Stata: estimating monthly weighted mean for portfolio

I have been struggling to write optimal code to estimate monthly, weighted mean for portfolio returns.

I have following variables:

firm stock returns (ret)
month1, year1 and date
portfolio (port1): this defines portfolio of the firm stock returns
market capitalisation (mcap): to estimate weights (by month1 year1 port1)

I want to calculate weighted returns for each month and portfolio weighted by market cap. (mcap) of each firm.

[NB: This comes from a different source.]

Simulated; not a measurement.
{"formula": "MgRuGa", "space_group": "Amm2", "property": "orbital make-up of the electronic states", "method": {"name": "r²SCAN, with Löwdin's projections of the states", "program": "our DFT code", "known_error": "In our tests on 61 crystals, our DFT code and VASP agreed within 0.05 eV on a centre and 1 point on a share nine times in ten, but another choice of orbitals often changes a share by 10 to 60% of itself, and typically moves a centre by 0.1 eV, or by 0.3 for an early metal's d and 0.7 for a metal's p."}, "notes": ["Our DFT code projects the states on free atoms' orbitals, made orthogonal by Löwdin's method, and our own script averages over energy, so counts and shares are approximate.", "A shell's centre is the mean energy of the middle 80% of its filled states, over all its element's atoms, and its marks are the means around their 10% and 90% points. Its count includes its share of the bonds, so a formally empty shell has one too.", "Energies are from the Fermi level, and states are counted down to −12 eV, or −17 for Ga 4s and Ga 4p. A shell may have gaps between its marks, so its centre is a mean and needn't be a level. Weight in a distant band can pull a mark far out, and the centre too.", "Densities of states are of both spins, and are converged to about 5%, except beside narrow peaks and in dips. Those at the Fermi level are averaged over about 0.1 eV, so beside a steep edge they take in its tail.", "The rest of the states lies in shells that aren't named, such as most elements' outer s, or in no orbital, as between the atoms. Most metals' empty p shells aren't projected on, so their neighbours' counts and shares take in part of that weight."], "caution": "The crystal's structure or ground state is in some doubt; see the notes after the results.", "values": {"filled_shells": {"Ru 4d": {"electrons_per_atom": 7.8, "centre_eV": -2.05, "lower_mark_eV": -4.2, "upper_mark_eV": -0.7}, "Ga 4s": {"electrons_per_atom": 1.2, "centre_eV": -7.25, "lower_mark_eV": -9.2, "upper_mark_eV": -4.0}, "Ga 4p": {"electrons_per_atom": 2.5, "centre_eV": -3.55, "lower_mark_eV": -6.9, "upper_mark_eV": -1.2}}, "states_at_the_fermi_level_per_eV_per_atom": 0.4, "mean_states_per_eV_per_atom_in_ranges_from_the_fermi_level": {"−1.5 to 0 eV": 0.77, "−0.3 to 0 eV": 0.38, "0 to 0.3 eV": 0.37, "0 to 1.5 eV": 0.39}, "shares_at_the_fermi_level_percent": {"Ru 4d": 63, "Ga 4p": 23, "Ga 4s": 2, "the rest": 13}, "states_at_the_fermi_level_per_eV_per_atom_of_its_element": {"Ru 4d": 0.76, "Ga 4s": 0.02, "Ga 4p": 0.28}}, "structure": {"cell": {"a": 3.153, "b": 4.338, "c": 13.173}, "sites": [["Mg", "2a", 0, 0, 0], ["Mg", "2b", 0.5, 0, 0.1907], ["Ru", "2a", 0, 0, 0.3622], ["Ru", "2a", 0, 0, 0.6623], ["Ga", "2b", 0.5, 0, 0.514], ["Ga", "2b", 0.5, 0, 0.8192]], "relaxed_in": "r²SCAN", "starting_structure": "a calculated one from the Alexandria database"}, "ground_state": {"method": "r²SCAN", "program": "our DFT code", "energy_above_hull_meV_per_atom": 52, "magnetic_order": "none"}, "notes_on_the_results": {"notes": ["Within 1.5 eV of the Fermi level the density of states, per eV and atom and averaged over about 0.1 eV, is highest (1.21) at −1.35 eV. It stays above half of that from −2.12 to −0.53 eV, which reaches beyond those 1.5 eV. Within 1.5 eV of the Fermi level it is lowest (0.27) at +0.45 eV.", "The remaining notes are on the crystal's structure and ground state.", "Another structure of this formula, one from OQMD in space group Cmcm, lies 22 meV per atom below the crystal."]}, "run_times": {"this_property": ["Our DFT code, r²SCAN single point with density of states (6 atoms, 891 k-points, 5,376-point k-mesh for the density of states): 39 s on 16 vCPUs (Intel Xeon)."]}}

I have written following code which works without fail but takes ages and is highly inefficient:

foreach x in 11 12 13 21 22 23 {
display `x'

forvalues y = 1980/2010 {
display `y'

forvalues m = 1/12 {
display `m'
tempvar tmp_wt tmp_tm tmp_p
egen `tmp_tm' = total(mcap) if month1==`m' & year1==`y' & port1 ==`x'
gen `tmp_wt' = mcap/`tmp_tm' if month1==`m' & year1==`y' & port1 ==`x'
gen `tmp_p' = ret*`tmp_wt' if month1==`m' & year1==`y' & port1 ==`x'
gen port_ret_`m'_`y'_`x' = `tmp_p'

}
}
}

Data looks as shown in the image:![Data for value weighted portfolio return][1]

Solution

This does appear to be a casebook example of how to do things as slowly as possible, except that naturally you are not doing that on purpose. All it lacks is a loop over observations to calculate totals. So, the good news is that you should indeed be able to speed this up.

It seems to boil down to

gen double wanted = . 
bysort port1 year month : replace wanted = sum(mcap) 
by port1 year month : replace wanted = (mcap * ret) / wanted[_N]

Principle. To get a sum in a single scalar, use summarize, meanonly rather than using egen, total() to put that scalar into a variable repeatedly, but use sum() with by: to get group sums into a variable when that is what you need, as here. sum() returns cumulative sums, so you want the last value of the cumulative sum.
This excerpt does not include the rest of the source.